» **What you should do**: Each line from the beginning of the data below through the line containing "rhombohedral CaY &" should be repeated exactly, please.

» **Material provided**:
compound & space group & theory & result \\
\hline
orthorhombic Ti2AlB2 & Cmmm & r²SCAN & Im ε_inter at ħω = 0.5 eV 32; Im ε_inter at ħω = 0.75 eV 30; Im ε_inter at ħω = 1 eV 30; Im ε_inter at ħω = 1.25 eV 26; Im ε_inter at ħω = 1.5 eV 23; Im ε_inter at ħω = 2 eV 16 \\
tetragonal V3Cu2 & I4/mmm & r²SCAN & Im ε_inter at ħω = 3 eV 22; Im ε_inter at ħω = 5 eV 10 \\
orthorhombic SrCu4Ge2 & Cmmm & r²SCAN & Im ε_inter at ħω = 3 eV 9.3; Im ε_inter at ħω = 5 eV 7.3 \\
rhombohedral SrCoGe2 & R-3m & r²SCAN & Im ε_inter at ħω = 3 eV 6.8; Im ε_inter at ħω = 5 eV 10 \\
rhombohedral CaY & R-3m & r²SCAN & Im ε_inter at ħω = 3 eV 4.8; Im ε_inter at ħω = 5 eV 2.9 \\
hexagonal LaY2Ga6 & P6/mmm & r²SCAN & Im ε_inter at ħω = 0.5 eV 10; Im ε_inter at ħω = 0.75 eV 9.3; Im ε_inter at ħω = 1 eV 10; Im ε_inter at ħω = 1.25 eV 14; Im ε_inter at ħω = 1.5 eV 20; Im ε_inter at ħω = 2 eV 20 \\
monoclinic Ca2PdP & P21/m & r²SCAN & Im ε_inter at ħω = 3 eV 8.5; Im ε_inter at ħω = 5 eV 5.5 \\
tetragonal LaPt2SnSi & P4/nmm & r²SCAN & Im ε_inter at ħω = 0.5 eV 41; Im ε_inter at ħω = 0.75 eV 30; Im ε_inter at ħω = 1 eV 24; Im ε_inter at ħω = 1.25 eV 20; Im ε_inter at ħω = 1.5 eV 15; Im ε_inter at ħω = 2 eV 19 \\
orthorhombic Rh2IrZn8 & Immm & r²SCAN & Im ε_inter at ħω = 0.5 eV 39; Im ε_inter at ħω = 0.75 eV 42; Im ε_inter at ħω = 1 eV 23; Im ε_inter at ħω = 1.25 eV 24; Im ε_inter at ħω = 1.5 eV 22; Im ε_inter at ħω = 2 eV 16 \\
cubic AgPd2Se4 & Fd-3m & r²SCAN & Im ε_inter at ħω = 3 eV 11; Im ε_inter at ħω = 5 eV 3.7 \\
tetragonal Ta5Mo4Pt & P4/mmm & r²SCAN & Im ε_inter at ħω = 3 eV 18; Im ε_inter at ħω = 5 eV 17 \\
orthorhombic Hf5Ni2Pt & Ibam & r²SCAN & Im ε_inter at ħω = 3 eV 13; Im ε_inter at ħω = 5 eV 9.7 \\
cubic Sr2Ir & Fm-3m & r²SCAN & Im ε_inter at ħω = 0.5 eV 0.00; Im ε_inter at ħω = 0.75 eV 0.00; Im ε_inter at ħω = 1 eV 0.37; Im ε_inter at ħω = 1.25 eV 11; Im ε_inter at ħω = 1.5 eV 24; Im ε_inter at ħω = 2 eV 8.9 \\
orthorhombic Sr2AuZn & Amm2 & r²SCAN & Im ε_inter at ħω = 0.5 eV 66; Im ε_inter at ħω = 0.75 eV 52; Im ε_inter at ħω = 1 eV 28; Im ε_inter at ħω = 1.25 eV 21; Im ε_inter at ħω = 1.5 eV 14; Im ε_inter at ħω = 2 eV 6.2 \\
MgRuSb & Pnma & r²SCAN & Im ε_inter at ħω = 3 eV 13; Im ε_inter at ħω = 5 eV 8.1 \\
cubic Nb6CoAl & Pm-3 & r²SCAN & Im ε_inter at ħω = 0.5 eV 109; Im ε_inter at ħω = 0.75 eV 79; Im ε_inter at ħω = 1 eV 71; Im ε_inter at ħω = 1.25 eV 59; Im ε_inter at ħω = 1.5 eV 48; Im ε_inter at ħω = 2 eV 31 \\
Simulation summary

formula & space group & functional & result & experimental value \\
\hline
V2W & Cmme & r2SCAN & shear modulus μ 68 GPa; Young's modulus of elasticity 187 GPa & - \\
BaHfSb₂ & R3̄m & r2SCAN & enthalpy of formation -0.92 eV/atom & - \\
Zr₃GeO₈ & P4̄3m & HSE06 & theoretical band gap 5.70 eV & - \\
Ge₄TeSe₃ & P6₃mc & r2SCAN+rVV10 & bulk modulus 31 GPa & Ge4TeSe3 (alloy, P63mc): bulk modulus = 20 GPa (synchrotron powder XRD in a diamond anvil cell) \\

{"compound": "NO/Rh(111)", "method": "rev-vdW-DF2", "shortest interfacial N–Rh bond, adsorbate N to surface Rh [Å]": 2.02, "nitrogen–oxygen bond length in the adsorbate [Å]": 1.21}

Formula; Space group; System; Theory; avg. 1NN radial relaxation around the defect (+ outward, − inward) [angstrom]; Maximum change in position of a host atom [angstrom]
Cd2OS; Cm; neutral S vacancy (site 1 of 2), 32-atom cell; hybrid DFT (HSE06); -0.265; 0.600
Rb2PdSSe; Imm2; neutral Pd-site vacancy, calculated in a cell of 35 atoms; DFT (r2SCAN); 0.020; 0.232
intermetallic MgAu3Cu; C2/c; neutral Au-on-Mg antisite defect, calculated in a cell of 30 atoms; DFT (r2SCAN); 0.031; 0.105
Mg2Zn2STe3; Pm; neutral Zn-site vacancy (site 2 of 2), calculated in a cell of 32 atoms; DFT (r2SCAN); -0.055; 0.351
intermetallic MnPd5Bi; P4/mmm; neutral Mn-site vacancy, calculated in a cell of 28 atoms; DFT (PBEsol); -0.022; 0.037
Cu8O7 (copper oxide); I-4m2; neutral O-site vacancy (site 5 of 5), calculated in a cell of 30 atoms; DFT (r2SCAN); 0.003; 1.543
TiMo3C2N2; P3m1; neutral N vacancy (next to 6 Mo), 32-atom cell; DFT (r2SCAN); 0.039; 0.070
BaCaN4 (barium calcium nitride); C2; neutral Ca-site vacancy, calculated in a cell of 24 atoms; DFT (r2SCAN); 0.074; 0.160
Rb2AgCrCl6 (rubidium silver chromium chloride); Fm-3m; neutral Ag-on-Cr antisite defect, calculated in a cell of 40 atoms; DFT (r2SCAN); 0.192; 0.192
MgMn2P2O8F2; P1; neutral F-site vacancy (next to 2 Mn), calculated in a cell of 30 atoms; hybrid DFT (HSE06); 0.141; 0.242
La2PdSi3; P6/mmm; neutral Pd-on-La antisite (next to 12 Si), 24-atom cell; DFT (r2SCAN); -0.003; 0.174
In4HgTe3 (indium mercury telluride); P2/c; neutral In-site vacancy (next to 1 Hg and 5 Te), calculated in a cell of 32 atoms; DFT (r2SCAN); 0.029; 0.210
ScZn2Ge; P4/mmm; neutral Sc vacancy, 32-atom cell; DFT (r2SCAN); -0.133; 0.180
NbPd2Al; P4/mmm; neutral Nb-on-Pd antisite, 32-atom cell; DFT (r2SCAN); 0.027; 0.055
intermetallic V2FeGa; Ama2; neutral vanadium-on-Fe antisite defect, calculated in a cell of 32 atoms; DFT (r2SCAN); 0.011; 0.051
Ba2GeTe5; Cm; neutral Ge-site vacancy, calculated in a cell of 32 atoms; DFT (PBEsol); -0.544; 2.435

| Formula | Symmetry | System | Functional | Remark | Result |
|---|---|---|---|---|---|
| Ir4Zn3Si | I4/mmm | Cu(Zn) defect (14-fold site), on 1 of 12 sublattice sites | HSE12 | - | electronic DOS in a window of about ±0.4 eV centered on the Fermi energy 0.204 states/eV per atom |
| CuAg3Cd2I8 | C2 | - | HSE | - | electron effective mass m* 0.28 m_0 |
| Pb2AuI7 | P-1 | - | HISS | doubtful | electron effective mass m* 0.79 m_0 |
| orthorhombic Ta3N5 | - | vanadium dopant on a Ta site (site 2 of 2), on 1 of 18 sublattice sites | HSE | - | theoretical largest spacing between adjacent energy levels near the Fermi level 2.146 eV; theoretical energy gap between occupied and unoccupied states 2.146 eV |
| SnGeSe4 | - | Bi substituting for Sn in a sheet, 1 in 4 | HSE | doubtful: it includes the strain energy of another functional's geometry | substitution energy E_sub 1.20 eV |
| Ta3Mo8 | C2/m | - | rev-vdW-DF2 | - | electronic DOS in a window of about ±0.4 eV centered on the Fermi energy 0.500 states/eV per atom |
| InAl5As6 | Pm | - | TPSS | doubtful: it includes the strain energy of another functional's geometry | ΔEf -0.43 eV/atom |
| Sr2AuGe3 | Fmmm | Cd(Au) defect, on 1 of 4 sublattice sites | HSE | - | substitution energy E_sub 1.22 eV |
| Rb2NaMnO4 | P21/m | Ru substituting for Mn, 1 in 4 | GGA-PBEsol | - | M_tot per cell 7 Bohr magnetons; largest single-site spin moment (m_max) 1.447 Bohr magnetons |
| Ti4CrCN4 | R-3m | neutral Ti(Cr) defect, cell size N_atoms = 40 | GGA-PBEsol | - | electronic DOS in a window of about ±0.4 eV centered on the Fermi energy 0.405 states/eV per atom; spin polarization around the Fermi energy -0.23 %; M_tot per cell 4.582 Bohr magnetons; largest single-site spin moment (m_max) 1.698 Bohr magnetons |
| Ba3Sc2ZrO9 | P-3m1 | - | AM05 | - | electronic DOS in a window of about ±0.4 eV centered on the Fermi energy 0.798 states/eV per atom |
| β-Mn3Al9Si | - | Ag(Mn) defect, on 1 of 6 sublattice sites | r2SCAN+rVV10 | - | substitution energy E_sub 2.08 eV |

» **Solved exercise**:
compound & space group & theory & result \\
\hline
orthorhombic Ti2AlB2 & Cmmm & r²SCAN & Im ε_inter at ħω = 0.5 eV 32; Im ε_inter at ħω = 0.75 eV 30; Im ε_inter at ħω = 1 eV 30; Im ε_inter at ħω = 1.25 eV 26; Im ε_inter at ħω = 1.5 eV 23; Im ε_inter at ħω = 2 eV 16 \\
tetragonal V3Cu2 & I4/mmm & r²SCAN & Im ε_inter at ħω = 3 eV 22; Im ε_inter at ħω = 5 eV 10 \\
orthorhombic SrCu4Ge2 & Cmmm & r²SCAN & Im ε_inter at ħω = 3 eV 9.3; Im ε_inter at ħω = 5 eV 7.3 \\
rhombohedral SrCoGe2 & R-3m & r²SCAN & Im ε_inter at ħω = 3 eV 6.8; Im ε_inter at ħω = 5 eV 10 \\
rhombohedral CaY & R-3m & r²SCAN & Im ε_inter at ħω = 3 eV 4.8; Im ε_inter at ħω = 5 eV 2.9 \\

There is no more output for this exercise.